Serious charges indeed from the second in line to the throne. But who was to blame in this catalogue of coercion, forgery, gross professional incompetence and cover-ups?

Why had Martin Bashir been, in effect, cleared of misconduct in 1996 even though he owned up soon after the interview to forging documents? Who were the ‘leaders’ at the BBC who had looked the other way? And why was Bashir, a proven liar, re-hired by the BBC as religious affairs editor in 2016?

That was what the Department of Culture (DCMS) select committee sought to find out last week.  Summoned to appear before the MPs were Lord Birt, director general of the BBC in 1995, Lord Hall, the then director of BBC News (and director general from 2012-20), along with Tim Davie, the current director general and Richard Sharp, the current BBC chairman.

How did the committee, chaired by Conservative MP Julian Knight, fare in its task?  You can judge for yourself here from the 32,000 words or so of transcript.

Put bluntly, it was a textbook example of BBC stonewalling and obfuscation. Far from owning up to failures of leadership, the corporation doubled down in its insistence that such was not the case.

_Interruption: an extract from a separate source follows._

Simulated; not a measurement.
{"formula": "Rb2CeAcSe4", "space_group": "P2/m", "property": "relaxed structure and formation energy", "method": {"name": "r²SCAN+rVV10", "program": "dft", "known_error": "On compounds with a large volume per atom in our tests, it missed measured formation enthalpies by 0.06 eV per atom and volumes by 1.7% on average."}, "notes": ["A learned potential took the relaxation's first steps, and DFT finished it. No distortion of lower symmetry was looked for, except any that an order of spins or orbitals brings, so the crystal may be unstable against one.", "The values with spin–orbit coupling rest on a further run, with no atom moved and the spins started along c. All the others leave it out.", "The hull is built from a list of measured and predicted phases of these elements, in the same method. Most of those were relaxed by a learned potential and then loosely by DFT, which in a few left the potential's cell as it was.", "A label such as Rb1 counts that element's sites, in the structure's order.", "The formation energy is relative to bcc Rb, fcc Ce, fcc Ac and trigonal Se.", "Our list of phases has no other structure of this formula, so none was compared.", "r²SCAN leaves the 4f electron of trivalent Ce at the Fermi level, which can make an insulator a metal. A partly filled 4f shell has several states in r²SCAN, and a calculation can end in one that is up to 0.1 eV per atom above the lowest.", "Actinium has no stable isotope, so this crystal is radioactive.", "Its gap is called direct or indirect in the zone of the magnetic cell, which is twice as large as the crystal's primitive cell and folds its bands.", "r²SCAN+rVV10 can choose the wrong magnetic order, or give one to a crystal that really has none.", "The moment on Ce is the spin alone, without the orbital moment, which opposes the spin and is usually larger."], "caution": "Some of these results are doubtful; see the notes after them.", "structure": {"cell": {"a": 7.775, "b": 4.487, "c": 8.308, "beta": 108.19}, "sites": [["Rb", "1a", 0, 0, 0], ["Rb", "1e", 0.5, 0.5, 0], ["Ce", "1f", 0, 0.5, 0.5], ["Ac", "1g", 0.5, 0, 0.5], ["Se", "2m", 0.2262, 0, 0.7045], ["Se", "2n", 0.2544, 0.5, 0.2907]], "relaxed_in": "r²SCAN+rVV10", "before_relaxation": {"source": "a calculated one from the Alexandria database", "space_group": "P2/m", "cell": {"a": 7.829, "b": 4.522, "c": 8.424, "beta": 108.03}, "sites": [["Rb", "1a", 0, 0, 0], ["Rb", "1e", 0.5, 0.5, 0], ["Ce", "1f", 0, 0.5, 0.5], ["Ac", "1g", 0.5, 0, 0.5], ["Se", "2m", 0.2245, 0, 0.7006], ["Se", "2n", 0.2555, 0.5, 0.2942]]}}, "values": {"formation_energy_eV_per_atom": -2.049, "energy_above_hull_meV_per_atom": 6, "cohesive_energy_eV_per_atom": 4.63, "band_gap_eV": 1.08, "gap_is_direct": true, "least_direct_gap_eV": 1.08, "density_g_per_cm3": 5.15, "volume_Å3_per_atom": 34.42, "magnetic_order": "antiferromagnetic", "kind_of_order_is_decided_in_this_method": false, "net_moment_μB_per_formula_unit": 0.0, "formation_energy_with_spin_orbit_eV_per_atom": -2.047, "band_gap_with_spin_orbit_eV": 1.01, "dimensions_of_bonding": 3, "is_polar": false, "nearest_neighbours_Å": {"Ce–Se": 3.01, "Ac–Se": 3.1, "Rb–Se": 3.43}, "neighbours": {"Rb1": "6 Se (4 at 3.43 and 2 at 3.44 Å) [RbSe₆ octahedron, angles 79 to 101°]", "Rb2": "6 Se (4 at 3.51 and 2 at 3.52 Å) [RbSe₆ octahedron, angles 79 to 101°]", "Ce": "6 Se (2 at 3.01 and 4 at 3.02 Å) [CeSe₆ octahedron, angles 84 to 96°]", "Ac": "6 Se (4 at 3.10 and 2 at 3.11 Å) [AcSe₆ octahedron, angles 84 to 96°]", "Se1": "2 Ce at 3.02 Å, 1 Ac at 3.11 Å and 3 Rb (1 at 3.44 and 2 at 3.51 Å)", "Se2": "1 Ce at 3.01 Å, 2 Ac at 3.10 Å and 3 Rb (2 at 3.43 and 1 at 3.52 Å)"}, "lowest_mixture_of_other_formulas": [{"formula": "RbAcSe2", "space_group": "R-3m", "share_of_atoms": 0.5, "formation_energy_eV_per_atom": -2.092, "structure_is_by_analogy": true}, {"formula": "RbCeSe2", "space_group": "R-3m", "share_of_atoms": 0.5, "formation_energy_eV_per_atom": -2.017, "structure_is_from": "the Materials Project"}], "energy_above_that_mixture_meV_per_atom": 6}, "notes_on_the_results": {"notes": ["The lowest orders that were compared lie within 1 meV per magnetic atom of each other, so in this method the crystal would order only below about 10 K, if at all, unless other pairs of spins couple more strongly.", "Through its 6 Se, Ce shares edges with 2 Ce and 4 Ac. Through its 6 Se, Ac shares edges with 4 Ce and 2 Ac. That count leaves out Rb.", "The magnetic order is undecided, since the lowest states are too close to rank with confidence.", "The gap depends on the order: in r²SCAN+rVV10 and on the same k-points, another state, with a net moment of 1.0 μB per formula unit, has a gap that is 0.08 eV narrower.", "Beside the open 4f shell of trivalent Ce, the gap in r²SCAN+rVV10 usually opens at the 4f levels, and one of this size was typically a third of HSE06's in our tests."]}, "run_times": {"relaxation_and_ground_state": ["The learned potential PET-MAD, first guess at the structure, which DFT may not use (8 atoms): 16 s on 4 vCPUs (AMD EPYC).", "r²SCAN+rVV10 single point, 8 runs (8 atoms): from 20 s (54 k-points, spin-polarised, light settings) to 73 s (50 k-points, spin-polarised, light settings) on 4 vCPUs, summing to 6.8 min.", "r²SCAN+rVV10 single point, 11 runs (spin-polarised): from 13 s (16 atoms, 24 k-points, light settings) to 2.1 min (16 atoms, 72 k-points) on 16 vCPUs, summing to 7.4 min.", "r²SCAN+rVV10 relaxation (8 atoms, 72 k-points, spin-polarised, 6 steps): 2.9 min on 16 vCPUs (Intel Xeon).", "r²SCAN+rVV10 single point with band energies, 3 runs (16 atoms, spin-polarised): from 31 s (16 k-points, bands at 12 k-points) to 2.4 min (72 k-points, bands at 71 k-points) on 16 vCPUs, summing to 4.0 min.", "r²SCAN+rVV10+SOC single point with band energies (16 atoms, 16 k-points, bands at 12 k-points): 6.3 min on 16 vCPUs (Intel Xeon).", "Together these used 6.0 vCPU-hours."]}}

One element stands out like a Belisha beacon. This was that, according to the Tweedledum and Tweedledee of the inquiry, the Lords Birt and Hall – both looking like insolent schoolboys called to see the headmaster – Martin Bashir was the villain of the piece. He was a rogue reporter, a conman and a charlatan who had lied and practised deception on a monumental scale, and had duped senior management into trusting him.

Was anyone else at the BBC at fault? They themselves? Other senior management figures such as the editor of Panorama, who broadcast the show and was thus editorially responsible for the content as well as the conduct of his staff?

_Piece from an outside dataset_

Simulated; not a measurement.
{"material": "amorphous Ti₈₄Pb₈W₈ oxide", "nominal_atomic_percent": {"O": 66.67, "Pb": 2.67, "Ti": 28.0, "W": 2.67}, "how_its_cells_were_made": "The learned potential PET-MAD-S 1.6 cooled 6 melts of about 100 atoms (starting temperature 2800 to 3400 K) at 63 to 75 K/ps, with its pressure corrected to DFT's, to 45% of their starting temperature, and then to 300 K in a few ps. VASP, in r²SCAN+rVV10 without spin, then relaxed each glass's atoms and volume at 0 K. Springs kept the hot anions from pairing. So fast a quench leaves more disorder than a real glass has, and the composition may really crystallise or unmix.", "cell": "Number 3 of 6. One cell's values scatter about the glass's.", "atoms_in_the_cell": {"O": 67, "Pb": 2, "Ti": 28, "W": 3}, "structure": {"method": "A learned potential's quench, last relaxed in r²SCAN+rVV10 by our DFT code.", "cubic_cell_side_angstrom": 10.501, "positions_angstrom": {"O": [[4.26, 5.45, 5.36], [0.47, 6.31, 9.65], [7.36, 9.45, 5.56], [1.09, 7.33, 7.25], [5.37, 0.84, 6.31], [4.76, 9.29, 4.46], [4.11, 5.71, 0.5], [8.32, 6.24, 9.19], [2.76, 0.7, 3.23], [2.44, 4.55, 3.49], [6.39, 6.93, 5.79], [9.64, 8.42, 4.34], [4.93, 3.83, 7.56], [3.58, 9.44, 1.8], [6.05, 3.53, 4.37], [1.58, 6.91, 5.01], [9.15, 7.03, 6.34], [2.01, 6.58, 1.46], [2.54, 1.11, 0.58], [5.13, 0.75, 0.56], [6.89, 9.33, 0.13], [0.71, 0.6, 8.72], [2.95, 1.51, 7.75], [6.67, 7.8, 3.52], [7.47, 1.82, 1.38], [5.5, 7.55, 1.32], [3.68, 2.7, 5.17], [0.06, 8.61, 8.98], [10.45, 9.82, 6.67], [5.58, 6.16, 8.25], [2.24, 4.39, 6.55], [7.41, 4.68, 6.95], [8.82, 0.33, 10.02], [3.78, 8.05, 9.79], [8.65, 3.57, 9.44], [9.72, 5.11, 0.87], [8.28, 5.79, 4.25], [8.95, 3.32, 3.17], [6.04, 4.54, 10.14], [10.48, 6.15, 2.82], [0.75, 3.17, 8.42], [2.57, 9.32, 8.04], [1.22, 9.02, 2.9], [0.15, 4.74, 5.16], [5.66, 1.05, 3.23], [5.1, 5.65, 3.11], [0.75, 3.12, 0.27], [7.0, 4.21, 2.09], [8.35, 8.71, 8.19], [9.43, 8.2, 1.38], [6.61, 1.5, 9.05], [2.93, 6.14, 8.41], [7.95, 9.78, 2.62], [3.38, 7.48, 3.39], [4.24, 3.02, 2.26], [0.87, 1.84, 6.08], [1.57, 8.57, 0.26], [10.03, 0.61, 4.1], [3.25, 3.44, 9.63], [3.95, 7.6, 6.28], [10.05, 5.04, 7.61], [0.11, 0.38, 1.56], [7.6, 6.42, 1.51], [7.64, 1.43, 4.7], [8.64, 0.83, 7.36], [9.22, 3.1, 6.1], [2.01, 9.59, 5.44]], "Pb": [[0.67, 2.47, 2.67], [5.31, 8.55, 8.04]], "Ti": [[9.22, 1.31, 5.64], [7.39, 4.74, 8.9], [4.27, 3.97, 3.89], [7.88, 7.85, 4.93], [2.69, 6.35, 6.51], [1.97, 7.86, 8.99], [7.36, 8.31, 1.62], [5.87, 5.6, 1.4], [1.75, 10.02, 1.32], [0.16, 6.86, 1.03], [6.14, 0.15, 4.84], [5.0, 7.21, 4.36], [7.1, 2.61, 3.17], [9.79, 9.77, 2.84], [1.78, 6.16, 3.29], [4.31, 2.28, 6.76], [9.66, 7.09, 8.22], [2.98, 9.43, 3.81], [3.66, 7.68, 1.04], [4.17, 1.24, 2.06], [4.23, 4.95, 9.36], [1.74, 0.17, 7.17], [10.25, 4.37, 9.67], [8.96, 5.13, 5.8], [0.51, 8.36, 5.6], [8.68, 5.05, 2.49], [5.71, 5.37, 6.62], [1.94, 2.2, 9.69]], "W": [[0.65, 3.59, 6.61], [9.45, 10.14, 8.5], [6.89, 0.74, 0.07]]}}, "density": {"method": "The volume that VASP's r²SCAN+rVV10 gave after the learned potential's quench.", "known_error": "It was 4% from the measured density (root mean square) in 45 oxide glasses and dense films.", "g_per_cm3": 4.84}, "thermal_conductivity": {"method": "Calculated by the harmonic theory of Allen and Feldman, in r²SCAN+rVV10 without spin, by our plane-wave PAW DFT code. That relaxed the cell's atoms again at its volume, to 0.003 eV/Å, and found its force constants by perturbation theory, at 500 eV and Γ. They were interpolated to 4×4×4 wavevectors, with the long-ranged forces of the Born charges. A mode's diffusivity sums its couplings to the others by the heat flux, and we gave that sum's delta function a Gaussian's standard deviation of 1.2 meV, which is four spacings of the lower half of the modes. The modes have Bose–Einstein statistics, and the structure is frozen at every temperature. Anharmonicity, the long free paths of sound waves, any electrons' heat and a film's interfaces are left out.", "known_error": "It usually reads low, and it failed its check on films. For about 55 bulk oxide glasses at room temperature, it gave a median 0.8 of the measured value, and 0.65 to 1.1 for eight in ten. About a quarter of those were measured as diffusivities, which we multiplied by our own heat capacities. For 19 oxide and nitride films the median was 0.8 too, but that range was 0.5 to 1.6, and it predicted the changes between one laboratory's films no better than assuming none. In–Zn and In–Ga–Zn oxides read 0.45 to 0.75, and no oxide of Hf or Zr could be checked. Other temperatures are nearly unchecked, and the cold values can be much lower still, as Si₃N₄'s was at 100 K.", "at_300_k_w_per_m_k": 1.01, "along_x_y_and_z_at_300_k_w_per_m_k": [1.05, 0.993, 0.99], "by_temperature_w_per_m_k": {"100 K": 0.433, "150 K": 0.65, "200 K": 0.812, "250 K": 0.929, "300 K": 1.01, "400 K": 1.12, "500 K": 1.18, "600 K": 1.21}}, "dielectric_response": {"method": "Perturbation theory in r²SCAN+rVV10 by our DFT code, on a shifted 2×2×2 mesh, with the ions' part from the harmonic modes at Γ. One soft mode can dominate that part in a cell.", "known_error": "These weren't themselves checked against measurements. In 356 oxide cells both constants were a median 2% above those of a method in VASP, whose static constant erred by about 25% against measured oxides. That one was 1.6 to 1.8 times too high for five of nine films with much La or Zr, and only 0.4 to 0.6 of the four highest measured constants, those of Nb₂O₅, SrTa₂O₆, LaLuO₃ and a bismuth borate.", "electronic_dielectric_constant": 5.63, "static_dielectric_constant": 30.1, "mean_born_charges_e": {"O": -2.62, "Pb": 3.44, "Ti": 5.33, "W": 6.51}}, "run_times": ["r²SCAN+rVV10 relaxation, perturbation theory with a field and Allen–Feldman sums in our DFT code (100 atoms): 520 s on 16 vCPUs (AMD EPYC)."]}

Goodness me, no! In both lords’ views, the actions of the main senior management figures involved – Steve Hewlett, the editor of Panorama, Tim Gardam, the head of current affairs, Tim Suter, the managing editor of all BBC news and current affairs, Richard Ayre, the director of BBC editorial standards, and Anne Sloman, the BBC chief political adviser – were beyond reproach.

Not only that, said the two peers of the realm, they had talked the matter through among themselves and with Steve, the two Tims, Richard and Anne, and all agreed they were on the right track and had handled matters correctly. That, they believed, proved that no one was to blame for the fiasco. They knew it to be the case and, lo! – it therefore was.

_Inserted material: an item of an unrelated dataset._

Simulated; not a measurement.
{"formula": "Ba3InN", "space_group": "P-1", "property": "electric field gradients and quadrupole couplings", "method": {"name": "r²SCAN+rVV10", "program": "dft", "known_error": "In our tests on 74 crystals, none a known magnet or with a U, 83 quadrupole couplings lay typically 10% from the measured ones, but small ones can be far off, and in four salts with nearly degenerate d orbitals Fe's Mössbauer splittings were mostly 1.6 to 3 times too large."}, "notes": ["The gradients are for atoms at rest. Vzz is the tensor's principal value of largest size. A coupling is the size of eQVzz/h, for the isotope's tabulated quadrupole moment Q (Stone, IAEA, INDC(NDS)-0833, 2021). A site's number counts its element's sites in the structure's order.", "Spin–orbit coupling is left out, which can move the gradients at and beside In. In our tests it moved some heavy elements' by next to nothing, and Bi's in Bi₂Se₃ by over half.", "The gradients are those of the magnetic state, whose order, uneven filling of the orbitals or slight distortion can give a site a gradient or an asymmetry that the structure's symmetry forbids. Where it makes a site's atoms differ, the largest is given. An NQR line leaves out the hyperfine field of that order, which would split it."], "caution": "Some of these results are doubtful; see the notes after them.", "values": {"sites": {"Ba1": {"Vzz_1e21_V_per_m2": 13.9, "asymmetry": 0.91, "isotope": "137Ba", "quadrupole_coupling_size_MHz": 79.1, "highest_NQR_line_MHz": 44.7}, "Ba2": {"Vzz_1e21_V_per_m2": -10.2, "asymmetry": 0.39, "isotope": "137Ba", "quadrupole_coupling_size_MHz": 58.3, "highest_NQR_line_MHz": 29.9}, "Ba3": {"Vzz_1e21_V_per_m2": 8.45, "asymmetry": 0.63, "isotope": "137Ba", "quadrupole_coupling_size_MHz": 48.2, "highest_NQR_line_MHz": 25.7}, "In": {"Vzz_1e21_V_per_m2": 8.43, "asymmetry": 0.66, "Vzz_axis": "at 83° to its shortest bond (to In)", "isotope": "115In", "quadrupole_coupling_size_MHz": 157, "highest_NQR_line_MHz": 25.3}, "N": {"Vzz_1e21_V_per_m2": 0.58, "asymmetry": 0.46, "isotope": "14N", "quadrupole_coupling_size_MHz": 0.288, "highest_NQR_line_MHz": 0.249}}}, "structure": {"cell": {"a": 7.181, "b": 7.63, "c": 7.907, "alpha": 113.77, "beta": 95.54, "gamma": 102.52}, "sites": [["Ba", "2i", 0.0826, 0.2196, 0.4675], ["Ba", "2i", 0.3183, 0.1637, 0.95], ["Ba", "2i", 0.3841, 0.7405, 0.3995], ["In", "2i", 0.111, 0.6368, 0.9374], ["N", "2i", 0.2676, 0.0338, 0.6011]], "relaxed_in": "r²SCAN+rVV10", "starting_structure": "a calculated one from the Alexandria database"}, "ground_state": {"method": "r²SCAN+rVV10", "program": "dft", "energy_above_hull_meV_per_atom": 68, "magnetic_order": "ferromagnetic", "kind_of_order_is_decided_in_this_method": false}, "notes_on_the_results": {"notes": ["By Löwdin's projections, In's p orbital along the axis of Vzz holds 0.72 electrons, and the two across it 0.79 each on average. These counts move charge from anions to cations, so they compare only between sites with like neighbours, and to about 0.03 electron. In our tests an imbalance of under 0.2 electron followed the gradient poorly.", "At Ba1, Ba2, Ba3 and N, a coarser mesh of k-points may change the gradient by up to a quarter, or by 0.04 × 10²¹ V/m² where it is small.", "Where the asymmetry is near 1, Vzz's sign and axis say little.", "The remaining notes are on the crystal's structure and ground state.", "The crystal lies 68 meV per atom above another structure of this formula, one from our own calculations in space group C2/m.", "The magnetic order is undecided, since the lowest states are too close to rank with confidence. DFT often gives a metal weak moments that the real one lacks, so this one's may not be real."]}, "run_times": {"this_property": ["r²SCAN+rVV10 single point with electric field gradients, with its SCF unconverged, 4 runs (10 atoms, spin-polarised): from 15 min (560 k-points) to 63 min (1,188 k-points) on 16 vCPUs, summing to 1.9 h.", "r²SCAN+rVV10 single point with electric field gradients, 2 runs (10 atoms, spin-polarised): 14 min (560 k-points) and 23 min (1,188 k-points) on 32 vCPUs (Intel Xeon).", "r²SCAN+rVV10 single point (10 atoms, 294 k-points, spin-polarised): 9.9 min on 16 vCPUs (AMD EPYC).", "Together these used 53 vCPU-hours."]}}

The MPs on the committee – some of them former BBC staff, including chairman Knight, the SNP’s John Nicholson and Steve Brine – pulled no punches in their attempt to hold Lords Birt and Hall to account. Their tenacity was impressive.

They may have failed in their task of obtaining direct confessions, but in response to their efforts, Hall and Birt did some monumental buck-passing. They showed that then, as now, the BBC is a disgrace to journalism, that those who run it are arrogantly unaware of their shortcomings and that as an institution, the BBC is rotten to the core with shared values of the gutter.

After the Dyson report appeared, on TCW and Briefings for Britain I wrote:

‘Don’t hold your breath [expecting reform] . . . The danger is that despite the evidence of incompetence, almost unlimited arrogance and moral turpitude, the corporation carries on regardless because no one has the political guts or will to tackle a massive overhaul. The core problem is that the BBC will never admit misconduct, and has been immune to outside complaints for most of its history because it is its own judge and jury in that domain in most respects.’

The testimonies of Lord Birt, Lord Hall, Tim Davie and Richard Sharp are remarkable for the reasons already outlined above, but they deserve further analysis in future blogs, and these will appear on TCW in the coming weeks.

As a taster, current director general Davie revealed that – although he never discussed Bashir with him – he ‘fairly regularly’ talks to Lord Birt, and believes him to be ‘a wise and trusted source of advice for me around how we reform the BBC, how we go through this job’.

Be afraid, be very afraid. The man who in 1993 playwright Dennis Potter called a ‘croak-voiced Dalek’ in his approach to BBC management and reform still has a hand on the tiller almost 30 years on.